After spending some time working more on Excel spreadsheets than coding, the simplicity of Python gives me a fresh wind and now I use it for almost everything. One of those things is data science and I've played–and also worked–a lot with its data ecosystem centered around pandas in Jupyter notebooks. I have also worked with its friend and competitor R and I must confess that, after a first disappointing experience, I come back to R with a great enthusiasm thanks to the awesome work done on the tidyverse — and on RStudio — by one of the data science superhero Hadley Wickham. After Batman vs.
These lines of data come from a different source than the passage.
{"compound": "NaGeP", "space_group": "P6₃mc", "method": "revTPSS", "formation energy [eV per atom]": -0.33}
{"compound": "AuSnBi", "space_group": "F4̄3m", "method": "r2SCAN meta-GGA", "minimum optical phonon frequency ω_min at the Γ point (imaginary modes negative) [cm⁻¹]": 75.13}
{"compound": "L11 PdAg", "method": "HSE06 hybrid DFT", "remark": "doubtful: it includes the strain energy of another functional's geometry", "formation energy [eV per atom]": -0.12}
{"compound": "Na₂MoBr₆", "space_group": "R3̄", "method": "r²SCAN+rVV10", "formation energy [eV per atom]": -1.36}
{"compound": "MgCd₂S₂Te", "space_group": "P3m1", "system": "P = 3 GPa", "method": "HISS", "calculated minimum direct band gap [eV]": 1.363}
{"compound": "TeOF₂", "space_group": "Pca2₁", "method": "HSE06+D3(BJ)", "V/N [Å^3/atom]": 16.2, "measured": "TeOF2 (P21): volume 15.07 Å³/atom (diffraction)"}
{"compound": "BaHfSb2", "space_group": "R-3m", "system": "on the lattice of BaHfAs2", "method": "HSE06 hybrid DFT", "DOS within ~0.2 eV of EF [states/eV per atom]": 0.171, "average band velocity magnitude at EF [10⁵ m/s]": 7.723}
{"compound": "ScAgSSe", "space_group": "R3m", "method": "LAK", "hole eff. mass (directional harmonic avg.) [m_e]": 0.476}
{"compound": "TiSnPtS₆", "space_group": "R3", "system": "(0001) plane strained biaxially by +2.4%, remaining dimensions unchanged", "method": "DFT-LDA", "remark": "doubtful: the cells may differ in a second way, such as a distortion that only some of them made, so their differences needn't come from the stated change", "energy relative to the unstrained structure [meV/atom]": 10.11}
{"compound": "ScBi₃Se₄Te₂", "space_group": "Cm", "method": "rVV10", "calculated minimum direct band gap [eV]": 0.492}
{"compound": "Ba₂AuAlO₄", "space_group": "P4/mmm", "method": "GGA-PBEsol", "remark": "doubtful", "hole eff. mass (directional harmonic avg.) [m_e]": 1.447}
{"compound": "HfCu₅Al", "space_group": "P4/mmm", "method": "GGA-PBEsol", "minimum optical phonon frequency ω_min at the Γ point (imaginary modes negative) [cm⁻¹]": -75.59}
{"compound": "LaAuZn₂Ga", "space_group": "F222", "method": "GGA-PBEsol", "V/N [Å^3/atom]": 19.6}
{"compound": "Nb₂FePtSn₂", "space_group": "I4̄2d", "system": "(100)-plane biaxial strain: +3%", "method": "r²SCANh", "calculated minimum direct band gap [eV]": 1.344, "energy relative to the unstrained structure [meV/atom]": 30.86, "mean in-plane normal stress in the tension-positive convention [GPa]": 8.522}
{"compound": "barium zincate", "space_group": "Cmcm", "method": "optB88-vdW", "formation energy [eV per atom]": -2.43}
{"compound": "SrCo₂B₂N", "space_group": "I4/mmm", "system": "P = 5 GPa", "method": "GGA-PBEsol", "remark": "without LO-TO splitting", "top zone-centre optical mode [cm⁻¹]": 1174}
{"compound": "Sc₂GaN₃", "space_group": "Pmmm", "system": "lattice parameters set to Sc₂InN₃ values", "method": "RS-DDH", "calculated band gap [eV]": 1.36}
{"compound": "wurtzite-derived zinc antimony nitride", "space_group": "Cmc2₁", "method": "HSE06 hybrid DFT", "calculated band gap [eV]": 1.53, "measured": "Zn2SbN3 (alloy, P63mc): band gap 1.55 eV (film, 4.25 K, near-band-edge photoluminescence)"}
{"compound": "HgZn₂SeTe₂", "space_group": "P2", "method": "r2SCAN meta-GGA", "remark": "doubtful: two programs disagree under PBEsol", "lattice constant b [Å]": 9.730}
{"compound": "Mo₃PdSe₈", "space_group": "R3̄", "method": "GGA-PBEsol", "DOS within ~0.4 eV of EF [states/eV per atom]": 0.601, "spin polarization ratio near the Fermi energy [%]": -13.06, "largest local spin magnetic moment μ_spin [μB]": 1.012}
{"compound": "Ag₃TiF₇", "space_group": "Cm", "system": "lattice parameters set to Ag₃HfF₇ values", "method": "GGA-PBEsol", "remark": "without LO-TO splitting", "top zone-centre optical mode [cm⁻¹]": 538}
{"compound": "Ir₂CdGa", "space_group": "P4/mmm", "method": "HSE06 hybrid DFT", "Debye temperature derived from elastic moduli [K]": 325.4}
{"compound": "Ge₂BiSbTe₅", "space_group": "R3m", "method": "r²SCAN+rVV10", "remark": "doubtful: the gap is so narrow that the bands may be inverted", "electron effective mass m* [m_e]": 0.31}
{"compound": "Ca₄Co", "space_group": "Pm3̄m", "method": "WC", "DOS within ~0.4 eV of EF [states/eV per atom]": 1.040}
{"compound": "NaNbSe2", "space_group": "P63/mmc", "method": "DFT-LDA", "V/N [Å^3/atom]": 19.3, "measured": "volume 20.10 Å³/atom (diffraction)"}
{"compound": "zinc blende beryllium oxide", "method": "DFT-LDA", "V/N [Å^3/atom]": 6.8, "measured": "BeO (P63mc): volume 6.90 Å³/atom (diffraction)"}
{"compound": "Li2O", "space_group": "Fm-3m", "system": "+2.25% shear strain between [001] and [110]", "method": "GGA-PBEsol", "ε(0)": 7.5, "measured": "unstrained Li2O (Fm-3m): static permittivity 6 (at 7-15 GHz, before irradiation, microwave cavity perturbation)"}
{"compound": "V5Pb", "space_group": "Cmmm", "method": "r2SCAN meta-GGA", "minimum optical phonon frequency ω_min at the Γ point (imaginary modes negative) [cm⁻¹]": 115.5}
{"compound": "ordered LaPtSb₀.₂₅As₀.₇₅", "space_group": "Imm2", "method": "r2SCAN meta-GGA", "a-axis lattice constant [Å]": 4.419, "lattice constant b [Å]": 16.48, "lattice parameter c [Å]": 7.686, "crystal density [g/cm^3]": 9.979, "average nearest-neighbor distance ⟨dNN⟩ [Å]": 2.757}
{"compound": "LaYCu2Al6", "space_group": "Amm2", "system": "on the lattice of LaYCu2In6", "method": "r2SCAN meta-GGA", "average nearest-neighbor distance ⟨dNN⟩ [Å]": 2.760, "average distance from the Al site to the atoms in its nearest-neighbour shell [Å]": 2.620}
{"compound": "MgAu₂ZnAl", "space_group": "P3m1", "method": "r2SCAN meta-GGA", "DOS within ~0.2 eV of EF [states/eV per atom]": 0.228, "intraband plasma frequency ωp (isotropic average) [eV]": 6.158, "bare in-plane plasma frequency ωp,ab [eV]": 6.294, "ωp ∥ c [eV]": 5.877, "direction-averaged ρλ [10⁻¹⁶ Ω m²]": 14.40, "product of resistivity and electron mean free path in the ab plane [10⁻¹⁶ Ω m²]": 13.88}
{"compound": "tetragonal yttrium oxyfluoride", "system": "under +1.5% shear between [110] and [001]", "method": "r2SCAN meta-GGA", "average nearest-neighbor distance ⟨dNN⟩ [Å]": 2.310, "minimum first-shell distance around O [Å]": 2.234, "maximum distance from O to its first-shell neighbors [Å]": 2.238}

Superman this is Hadley vs. Wes McKinney. Now, I’m working on a Big Data Hadoop platform (HDP), welcome back Java … So I have started to learn Scala.
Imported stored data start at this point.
Computed values

Crystal	Case	Theory	d_min(Rh–Rh) [angstrom]	Maximum Rh–Rh bond length [angstrom]	Surface–adsorbate Rh–N bond length [angstrom]	Surface–adsorbate Rh–Hf bond length [angstrom]
bare Rh(111)	surface Rh atom (bonded to 9 Rh, and to N and Hf of the adsorbate; 0.2 Å above the adsorbate-free surface's top heavy atom; one of 3 alike) beside intact adsorbed Hf(NMe2)4, coverage 1.01 per nm²	r²SCAN+rVV10	2.65	2.83	2.17	2.82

Computed values

- NbW2C2N (space group Amm2): SOGGA formation enthalpy -0.53 eV/atom
- BaCrF6 (space group R-3m), at 4 GPa: DFT-r2SCAN spin polarization around the Fermi energy 100 %, maximum spin magnetic moment on a single atom 1.772 μB
- ordered Sc0.5In0.5N (space group I4_1/amd): PET-OMAD-S (machine-learned potential) incompressibility 179 GPa
- Ga3BNAs3 (space group Pmm2): r²SCAN+SOC formation enthalpy -0.15 eV/atom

Simulation summary

crystal & space group & case & functional & remark & result \\
\hline
In$_{2}$O$_{3}$ (bulk) & Ia-3 & etch reaction 1/2 In2O3(s) + 3 HCl(g) + 2 PEt3(g) → InCl3(PEt3)2(g) + 1.5 H2O(g) & r²SCAN+rVV10 & - & overall reaction energy per atom removed -2.86 eV \\
third transition state in the aqueous cleavage of the Si-N bond of Si(NHSiH3)(NH2)2-NHSiH3 (a cluster model of silicon nitride) by F⁻ & - & 3 further explicit waters, etchant at 1 mol/L, associative path; at this point: Si-N breaks & B3LYP-D4/C-PCM & - & Si-N distance (bond to the leaving group) 2.519 Å; magnitude of the imaginary frequency 136 cm-1 \\
wurtzite AlN with Mg on 16.7% of the cation sites and Ti on 16.7% of the cation sites & - & (0001) film at -1% biaxial strain, one quasi-random Al32Mg8Ti8N48 cell & r²SCAN+rVV10 & not checked against measurements & static permittivity perpendicular to c (at fixed strain) 9.18; static permittivity along c (at fixed strain) 11.24 \\
HfF4(100) & - & ligand transfer F* + Si(CH3)4 → CH3* + SiF(CH3)3, which hands CH3 to a top Hf atom (originally bonded to 6 F), 1.52 nm² cell & transition-state theory on r²SCAN+rVV10 & this method missed its lab check on barriers & log10 of the rate constant of crossing the barrier in s⁻¹ (from the adsorbed state, 150 °C) -5.0; log10 of the rate constant of crossing the barrier in s⁻¹ (from the adsorbed state, 250 °C) -1.8; log10 of the rate constant of crossing the barrier in s⁻¹ (from the adsorbed state, 350 °C) 0.4 \\
removal of one neutral chlorine atom from gaseous HfFCl⁻ to leave HfF⁻ & - & - & ωB97M-V//ωB97X-D3(BJ) & not checked against measurements & dissociation energy at 0 K 6.14 eV \\
diamond-cubic Ge & Fd-3m & interstitial Au & r2SCAN & the guest may have taken a host atom's site & distance from the Au atom to its nearest neighbour, Ge (charge -1) 2.34 Å \\
two-atom system of uncharged Rh and Sb in free space & - & lowest-energy state found, classical scattering from the repulsive branch, as a function of c.m. collision energy & scalar-relativistic ωB97M-V & not checked against measurements & momentum-transfer cross section (at 100 eV) 5.32 Å²; momentum-transfer cross section (at 300 eV) 3.47 Å²; momentum-transfer cross section (at 1000 eV) 1.94 Å²; momentum-transfer cross section (at 3000 eV) 1.06 Å² \\
dimer-reconstructed Si(100)-(2×1) surface with each dimer atom capped by one H & - & etch step (*Si)2(*SiH)SiH + HCl(g) → (*Si)2SiHCl + *SiH2 (HCl breaking the Si-Si dimer bond), 1.18 nm² surface cell & HSE06-D3(BJ)//r²SCAN+rVV10 & r2SCAN+rVV10 missed its lab check on barriers & activation barrier (from the adsorbed state) 1.42 eV; transition-state energy (relative to the separated reactants) 1.26 eV; reverse barrier 2.19 eV; overall barrier (largest rise from any state to a later one) 1.42 eV \\
thermal (plasma-free) ALD of Ir on Ir(111), IrF$_{6}$ + (CH$_{3}$)$_{3}$CNH$_{2}$ chemistry & - & doses: 10 Pa for 2 s then 100 Pa for 10 s, with 5 s purges & a mean-field microkinetic model on rev-vdW-DF2 (worse than guessing on published processes) & this model missed its lab check; no growth of Ir, with solid IrF3 favoured; that may be false, as this functional puts deposition too far uphill & net Ir growth per cycle (400 °C) 0.00 atoms/nm² \\
the gas-phase dissociative ionization e⁻ + IrO2H → Ir(O)H⁺ + O + 2 e⁻ & - & - & CCSD(T)//ωB97X-D3(BJ) & not checked against measurements; a large triples correction & thermochemical threshold energy at 0 K 15.50 eV \\
amorphous Si3N4 with 4.3 NH2 and 4.3 NH per nm², carrying the product of N-H* + Ru(EtCp)2 → N-Ru(EtCp)* + EtCpH & - & reaction Ru(EtCp)* + H2 → RuH(EtCp)* + H* (with that H on an atom that held the fragment), 1.16 nm² supercell & rev-vdW-DF2//r²SCAN+rVV10 & not checked against measurements; its edge-sharing tetrahedra may be unusually reactive; one patch of a glass that a learned potential made; the precursor's own reaction is doubtful; the reference surface relaxed to a lower form; the slab has a lower form & transition-state energy (relative to the separated reactants) 0.34 eV; reaction energy (from the separated reactants to the adsorbed products) -0.38 eV \\
two-atom system of uncharged S and Pb in free space & - & spin treatment: unrestricted, state: lowest found & scalar-relativistic PBE0 & unlike r2SCAN's & net number of unpaired spins (0.45 Å apart) 2 \\
coherent epitaxial V layer on clean ZrN(100) & - & - & RPBE & the same calculation in r2SCAN+rVV10 missed its lab check on wetting & energy per atom to add monolayer 1 from the unstrained bulk metal (negative if it wets) 1.26 eV; energy per atom to add monolayer 2 from the unstrained bulk metal -0.59 eV; energy per atom to add monolayer 3 from the unstrained bulk metal 0.03 eV; change in surface energy from the first monolayer, against the bulk metal 1.93 J/m²; binding energy per atom of the first monolayer against free atoms (positive if bound) 3.57 eV \\
amorphous Ta$_{2}$O$_{5}$ with 4.7 OH per 100 Å² of surface & - & bis(2,4-dimethylpentadienyl)ruthenium adsorbed, surface cell area 1.27 nm², p = 10 Pa & transition-state theory on HSE06-D3(BJ)//r²SCAN+rVV10 & not checked against measurements; one patch of a glass that a learned potential made; the slab has a lower form & log10 of the equilibrium fractional coverage by the intact molecule, ignoring reactions (250 °C) -0.4 \\
a-SiO$_{2}$ functionalized with OH at 4.1 groups/nm² & - & C atom (in C3H10N, which has no bond to the surface; bonded to 3 H and C) of reacted HNEtMe (turned into C3H10N (with H from the slab, with no bond to the surface)), adsorption density 0.69 nm⁻² & r²SCAN on r²SCAN+rVV10 geometries & one small patch, and a learned potential made the glass; the surface is metastable, as it has a lower form; other products may be lower & Bader charge of C (ground state) -0.02 e; Bader charge of C (with the core hole, counting its charge) -1.11 e; adsorbate's gain of Bader electrons with the core hole (which overstates the charge transfer) 0.06 \\
gas-phase dissociative ionization e⁻ + GeCl3(NHMe) → GeCl3 + NHMe⁺ (rearranged) + 2 e⁻ & - & - & B2GP-PLYP-D3(BJ)//ωB97X-D3(BJ) & not checked against measurements & thermochemical threshold energy at 0 K 9.31 eV \\
gas-phase reaction SiMe2Cl2 + HF → SiMeFCl2 + CH4 & - & - & ωB97M(2)//PBE0-D3(BJ) & - & reaction enthalpy at 298 K -134.1 kJ/mol \\
Hf$_{2}$Ni$_{2}$Sn intermetallic & #127 & - & TASK & not checked against measurements; the lattice has imaginary phonons at 295 K in one or more functionals & Fermi surface area summed over both spins 17.8 Å⁻²; mean Fermi velocity 5.89 ×10⁵ m/s; density of states at the Fermi level 0.328 states/(eV atom) \\
ZnTe (zinc telluride) & #216 & interstitial Cr (Cr$_{\mathrm{i}}$) & DD-RSH-CAM & a lower state may be missing; the guest may have taken a host atom's site; spin-orbit coupling matters here, and is left out; less sure for a partly filled d or f shell; this method missed its lab check & transition level above valence band (+1/0) 2.30 eV; transition level below conduction band (+1/0) 0.51 eV \\
Si$_{3}$N$_{4}$/Al$_{0.25}$Ga$_{0.75}$N structure with polar interfaces & - & N atom (bonded to 1 H at 1.02 Å and 3 Si at 1.79 to 1.91 Å; 3.4 Å from the defect's centre; 3.2 Å into the amorphous Si3N4 from the interface at the metal face (0001) of Al0.25Ga0.75N) at an N vacancy (charge 0; spin moment 1 μB; 3.4 Å into the amorphous Si3N4 from the interface at the metal face (0001) of Al0.25Ga0.75N) in a stack & r²SCAN ΔSCF on HSE06 geometries & atoms' shifts narrowly missed their lab check; one small model of the interface; the mean of any spin-split line; includes this model's interface dipole & core-level N 1s binding-energy shift (relative to the mean line inside the Al0.25Ga0.75N without the defect) 2.49 eV \\
Mg(SiH$_{3}$)⁺ + SiH$_{3}$ dissociation channel of isolated Mg(SiH$_{3}$)$_{2}$⁺ & - & - & ωB97M-V//ωB97X-D3(BJ) & not checked against measurements & dissociation energy at 0 K 0.96 eV \\
Sr-site-substituted SrTiO$_{3}$ in the perovskite structure (1 Ba per 4 f.u.) & - & (110) film clamped to the lattice of SrRuO3, space group Pm, pseudocubic axes a ≤ b & r²SCAN+rVV10 & not checked against measurements; functionals give different space groups; for one orientation of the dopants; the cell is polar, so this may be a frozen ferroelectric's response; omits the quantum motion that keeps real SrTiO3 non-polar; includes local shifts around the defects & ionic polarization from formal charges 13.4 μC/cm² \\
gas-phase reaction Si(CH2tBu)Cl3 → SiCl3 + CH2tBu & - & - & CCSD(T)//PBE0-D3(BJ) & - & bond dissociation enthalpy at 298 K 378.3 kJ/mol \\
bare amorphous InGaZnO4 & - & surface O atom (bonded to 2 Zn, and to C of the adsorbate; 0.8 Å below the adsorbate-free surface's top heavy atom) beside intact adsorbed hexafluorobutadiene, coverage 0.86 per nm² & PBEsol ΔSCF on r²SCAN+rVV10 geometries & its lab check passed, but had no case like this; one small patch, and a learned potential made the glass; a bond of the surface opens & core-level O 1s binding energy (from the vacuum level of the adsorbate-free surface, calibrated to one measured line) 538.45 eV; core-level O 1s binding-energy shift (relative to the substrate's own line) 2.36 eV \\
B at the coincidence interface of Ru(0001) with Ti-terminated TiN(111) & - & one solute atom per 1.01 nm², matched at 16:13 surface cells, rotated by 13.9°, TiN strained by 0.3% and 0.3% & RPBE & not checked against measurements; an idealized interface, with no sites tried inside the TiN & segregation energy from an interstitial site in bulk Ru (negative if bound) (most stable site) -1.01 eV \\
CoAl (cobalt monoaluminide) & #221 & suspended (100)-oriented film, 0.42 nm in thickness,, 3 atomic layers, symmetric Al termination & RPBE on rescaled PBEsol geometries & - & largest atomic magnetic moment 0.64 μB; lowest atomic magnetic moment (negative if opposed to the largest) 0.02 μB; net sum of the atomic magnetic moments (per 3-atom cell) 0.68 μB \\
Ge–Cl bond cleavage in Ge(OH)$_{3}$-Cl by HF$_{2}$⁻ in aqueous solution & - & 3 additional explicit H₂O, etchant at 1 mol L⁻¹, associative reaction path & ωB97M-V/C-PCM//B3LYP-D4 & this method missed its lab check; the change with temperature is unreliable & log10 of the Eyring rate per bond in s⁻¹ (80 °C, 1 mol/L of etchant) 9.8 \\
NiAl (nickel monoaluminide) & #221 & interstitial H (H$_{\mathrm{i}}$) & r2SCAN & - & relaxation volume (216-site supercell) 3.4 Å³; distance from the defect atom to the nearest Ni atom 1.57 Å; Bader charge of the H defect atom -0.65 e \\
the gas-phase dissociative ionization e⁻ + SnCl2I → SnCl2 + I⁺ + 2 e⁻ & - & - & ωB97M-V//ωB97X-D3(BJ) & not checked against measurements & thermochemical threshold energy at 0 K 11.01 eV \\
reaction Ti(N(CH3)2)(NH)* → Ti(HN(CH3)2)N* on N/Ti-terminated TiN(100) & - & - & r²SCAN+rVV10//rev-vdW-DF2 & this method puts whole depositions too far uphill & reaction energy (each species adsorbed separately) 1.35 eV \\
tungstenite (tungsten disulphide) & #194 & substitutional Ga impurity at the W site (Ga$_{\mathrm{W}}$) & HSE06 & a lower state may be missing; not checked against measurements & transition level above valence band (0/-1) 0.45 eV; transition level below conduction band (0/-1) 1.14 eV; transition level above valence band (-1/-2) 0.95 eV; transition level below conduction band (-1/-2) 0.64 eV \\
hydroxylated α-Al$_{2}$O$_{3}$ (0001) facet with bridge-bonded OH at a surface concentration of 15.3/nm² & - & Cl atom (bonded to Si; one of 4 alike) of intact adsorbed Si2Cl6, adsorption density 0.73 nm⁻² & r²SCAN+rVV10 & partly dissociated, with a bond stretched by over 18%; a bond of the surface opens & bond length Cl-Si 2.06 Å; height above the adsorbate-free surface's top heavy atom 3.2 Å \\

The topics that occupies me right now are:
- Site Reliability Engineering (SRE). I will try to write some articles on this field of operations,
- Chaos Engineering. I’ve created a list of books here,
- Also learning Go (Golang), but just for fun,
- Now focus on Spark and Kubernetes,
- Next step, Deep Learning.
I must be nostalgic since I love old languages and systems, and all these old stories of pioneers–I have a great list of books on that topic.
I'm also a big fan of plain text and the various editors dedicated to this simple but fundamental purpose. Obviously I love Markdown, I use it as much as I can, but unfortunately it is not–still–supported by Outlook.